▶ _GOAL OF THE EXERCISE_: Return the data below exactly, but only from the line containing "(calorimetric, low-temperature limit)]" through the line containing "θ_D^el 642.0 K", with both of those lines included.
----------------
DFT results

At the M06-SX level, ZnFeTa2 (P4/mmm) shows a density of states N(E) averaged over approximately EF ± 0.2 eV of 0.445 states/eV per atom and a mean Fermi velocity ⟨vF⟩ of 6.038 10⁵ m/s.
At the TM level, monoclinic Pt3Si (-3% biaxial strain in the (100) plane) shows a density of states N(E) averaged over approximately EF ± 0.2 eV of 0.302 states/eV per atom.
According to r2SCAN meta-GGA, W5Mo4 (C2/m) (-1% biaxial strain in the (001) plane) has a density of states N(E) averaged over approximately EF ± 0.2 eV of 0.471 states/eV per atom, a ΔE vs. the undeformed cell of 5.870 meV atom⁻¹ and a ⟨σ∥⟩ (tension positive) of -5.771 GPa.
At the r2SCAN meta-GGA level, PtNiCo2W2Ti2 (Cmmm) shows a density of states N(E) averaged over approximately EF ± 0.2 eV of 0.887 states/eV per atom.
* L12 TiPt3 [Pm-3m]: MACE-MPA-0 (machine-learned potential) polycrystalline longitudinal sound velocity 4.829 km/s, polycrystalline transverse sound velocity 2.555 km/s, θ_D^el 342.3 K
* CoCuAl2 [#225]: PET-OMat-S (machine-learned potential) polycrystalline longitudinal sound velocity 6.194 km/s, polycrystalline transverse sound velocity 3.221 km/s, θ_D^el 463.6 K
* MnZr2Al [Fm-3m]: PET-OMat-S (machine-learned potential) polycrystalline longitudinal sound velocity 5.232 km/s, polycrystalline transverse sound velocity 2.308 km/s, θ_D^el 296.7 K
* aluminium: PET-OMAD-S (machine-learned potential) polycrystalline longitudinal sound velocity 6.884 km/s, polycrystalline transverse sound velocity 3.667 km/s, θ_D^el 482.3 K [observed: longitudinal speed of sound = 6300 m/s, or 6.3 km/s (typical value), transverse speed of sound = 3.04 km/s (298 K), Debye temperature = 428 K (compiled low-temperature limit)]
* B1 lanthanum mononitride: GGA-PBE polycrystalline longitudinal sound velocity 5.573 km/s, polycrystalline transverse sound velocity 3.138 km/s, θ_D^el 391.7 K [observed: Debye temperature = 300 K (B1, calorimetric, computed per mole of metal atoms, not per mole of all atoms, low-temperature specific heat)]
* antiperovskite Sc3TlC: PET-OMat-S (machine-learned potential) polycrystalline longitudinal sound velocity 5.716 km/s, polycrystalline transverse sound velocity 3.615 km/s, θ_D^el 444.4 K
* Ti3InC [#221], lattice fixed to that of Sc3InC: MACE-MPA-0 (machine-learned potential) polycrystalline longitudinal sound velocity 4.624 km/s, polycrystalline transverse sound velocity 2.764 km/s, θ_D^el 343.0 K
* Cr3InN [Pm-3m]: MACE-MPA-0 (machine-learned potential) polycrystalline longitudinal sound velocity 5.206 km/s, polycrystalline transverse sound velocity 2.933 km/s, θ_D^el 422.8 K
* NiCu3 [Pm-3m]: PW91 polycrystalline longitudinal sound velocity 5.049 km/s, polycrystalline transverse sound velocity 2.393 km/s, θ_D^el 355.0 K
* RuRhAl2 [#225], lattice fixed to that of RuCoAl2: PET-MAD-S 1.6 (machine-learned potential) polycrystalline longitudinal sound velocity 7.259 km/s, polycrystalline transverse sound velocity 4.021 km/s, θ_D^el 577.3 K
* rock-salt stannous sulfide: PET-MAD-S 1.6 (machine-learned potential) polycrystalline longitudinal sound velocity 4.296 km/s, polycrystalline transverse sound velocity 2.353 km/s, θ_D^el 268.0 K [observed: SnS (Pnma): longitudinal speed of sound = 3715 m/s (ultrasonic pulse echo), transverse speed of sound = 1701 m/s (ultrasonic pulse echo); SnS (orthorhombic layer, Pnma): Debye temperature = 300 K (calorimetric, three-dimensional Debye fit over narrow temperature range)]
* rock-salt cadmium(II) sulfide [#225]: GGA-PBEsol polycrystalline longitudinal sound velocity 4.716 km/s, polycrystalline transverse sound velocity 2.501 km/s, θ_D^el 307.9 K [observed: CdS (P63mc): longitudinal speed of sound = 4.5 km/s (single crystal, 300 K, piezoelectrically active mode), transverse speed of sound = 1.76 km/s; CdS (wurtzite, P63mc): Debye temperature = 215 K (calorimetric, low-temperature limit)]
* vanadium dihydride [#225], lattice fixed to that of TiH2: PET-OMat-S (machine-learned potential) polycrystalline longitudinal sound velocity 6.195 km/s, polycrystalline transverse sound velocity 3.777 km/s, θ_D^el 642.0 K
* Ag [Fm-3m]: GFN1-xTB (tight binding) polycrystalline longitudinal sound velocity 3.876 km/s, polycrystalline transverse sound velocity 1.525 km/s, θ_D^el 193.2 K [observed: longitudinal speed of sound = 3650 m/s (298 K), transverse speed of sound = 1600 m/s, or 1.6 km/s, Debye temperature = 227 K (from the heat capacity)]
----------------
▶ _ANSWER TO THE EXERCISE_:
* rock-salt cadmium(II) sulfide [#225]: GGA-PBEsol polycrystalline longitudinal sound velocity 4.716 km/s, polycrystalline transverse sound velocity 2.501 km/s, θ_D^el 307.9 K [observed: CdS (P63mc): longitudinal speed of sound = 4.5 km/s (single crystal, 300 K, piezoelectrically active mode), transverse speed of sound = 1.76 km/s; CdS (wurtzite, P63mc): Debye temperature = 215 K (calorimetric, low-temperature limit)]
* vanadium dihydride [#225], lattice fixed to that of TiH2: PET-OMat-S (machine-learned potential) polycrystalline longitudinal sound velocity 6.195 km/s, polycrystalline transverse sound velocity 3.777 km/s, θ_D^el 642.0 K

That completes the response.